• [WORK INSTRUCTIONS]
Check these statements against the Gmail signature text below, replying yes or no to each and quoting the deciding words exactly: (a) Gmail's mobile apps on Android and iOS show the HTML signature made on desktop; (b) a banner image should stay below 100KB in file size; (c) one Gmail account can hold only a single named signature.

• [DOCUMENT TEXT]
This is one of the most common complaints, and it usually comes down to how you're pasting. When you copy HTML from a website or email client, Gmail tries to preserve the formatting — but it also pulls in unwanted styles. The cleanest approach is to build your signature in an HTML editor (like NeatStamp's editor at neatstamp.com/editor), copy the rendered preview, and paste it directly into Gmail's signature box. Avoid pasting from Word, Google Docs, or directly from your browser's developer tools. If you're still seeing weirdness, try clicking the 'Remove formatting' button (the Tx icon) in Gmail's signature editor toolbar and rebuilding from scratch.
Can I have different signatures for different Gmail accounts?
Yes, but only if those accounts are separate Gmail inboxes. Each Gmail account has its own signature settings — go to Settings > See all settings > General > Signature in each account. What you cannot do is set different signatures for different recipients from a single Gmail account. However, you can create multiple named signatures within one account (Gmail supports up to 10,000 characters per signature and multiple signature slots), and then manually switch between them when composing — click the pen icon at the bottom of the compose window and select the signature you want to use for that specific email.
Why doesn't my photo show up in my Gmail signature?
Photos in Gmail signatures are almost always hosted externally — meaning Gmail stores a URL pointing to an image somewhere on the internet, not the image itself. If that external URL is broken, slow, or blocked, recipients see a broken image placeholder. The most reliable fix is to host your photo on Google's own servers: upload it to Google Drive, set sharing to 'Anyone with the link can view', and use the direct image URL. Alternatively, using a trusted CDN like Cloudinary or Imgix works well. Avoid hosting on your personal Dropbox or local server. Also check that the image URL ends in .jpg, .png, or .gif — not a redirect.
Why does my Gmail signature look bad on mobile?
Gmail's mobile apps on Android and iOS don't display HTML signatures from desktop — they use their own plain-text signature instead. So if you've built a beautiful HTML signature with your logo and social links, none of that appears when you reply from your phone. The mobile signature is set separately: in the Gmail app, tap the three-line menu > Settings > your account > Signature settings. You get a plain text box only. The workaround most people use is to write a minimal plain-text version of their signature for mobile: name, title, phone number, and website URL. It's not fancy, but it's honest and readable.
Can I add a promotional banner to my Gmail signature?
Yes, and it's a surprisingly effective way to drive attention to a product launch, event, or offer. You add a banner the same way you add any image to your signature: in the signature editor, click the image icon in the toolbar, and paste a URL to an image hosted online. Make that image clickable by selecting it and clicking the link icon. Keep your banner image under 600px wide and under 100KB in file size — large images load slowly and sometimes get clipped by email clients. Update the banner seasonally or when your promotion ends. A mistake I see often is people forgetting to remove a 'Summer Sale' banner in November.
Is there a size limit for Gmail signatures?

• [PROVIDED RECORDS]
Rough figures, taken from calculations and perturbed at random

approximate r²SCAN predicts that diffusion of interstitial Sn in diamond-cubic Ge (q=0) (remark: The lowest form's or the saddle's largest moves, in the smaller cell and then in HSE06, add up to over 0.8 Å, so HSE06's value is less sure) has a 3D migration barrier of 1.3 eV.
approximate HSE06 predicts that a Zn-on-Al substitution paired with a N-on-O substitution in α-Al₂O₃ has a (0/-) acceptor level above the valence band of 1.92 eV.
approximate HSE06 predicts that a Ge-on-Si substitution paired with a C-on-O substitution in quartz (SiO₂) in P3₂21 (remark: C_O–Ge_Si(+3) can rearrange into a lower defect; C_O–Ge_Si(+3) has rearranged away from the named sites; C_O–Ge_Si(+3) may not be converged; C_O–Ge_Si can rearrange into a lower defect; the host may rearrange around C_O–Ge_Si(+3)) has a pairing energy ((C_O–Ge_Si)³⁺ from C_O²⁺ + Ge_Si⁰ + h⁺, energy released on pairing) of 2.18 eV.
approximate HSE06 gives In on Hf's site next to N on O's site in monoclinic HfO2 in P21/c a (3+/+) transition level above the valence band of 2.02 eV.
approximate HSE06 predicts that vacancy-mediated S diffusion on the O sublattice in rutile GeO₂ (q=+2) has a migration barrier within the (0 0 1) plane of 1.95 eV.
approximate HSE06 gives a Si-on-In substitution paired with a Mo-on-In substitution in bixbyite In₂O₃ a pairing energy ((Mo_In–Si_In)³⁺ from Mo_In²⁺ + Si_In⁺, energy released on pairing) of 0.44 eV.
approximate HSE06 gives a H interstitial defect paired with a C-on-O substitution in β-Ga₂O₃ a pairing energy ((C_O–Hᵢ)⁺ from C_O⁰ + Hᵢ⁺, energy released on pairing) of 0.16 eV.
approximate HSE06 gives an O interstitial paired with a Ge-on-La substitution in hexagonal La₂O₃ in P3̄m1 a pairing energy (neutral defects, energy released on pairing) of 1.86 eV.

• [SOLUTION FOR THIS PROBLEM]
(a) No: "Gmail's mobile apps on Android and iOS don't display HTML signatures from desktop"
(b) Yes: "Keep your banner image under 600px wide and under 100KB in file size"
(c) No: "you can create multiple named signatures within one account"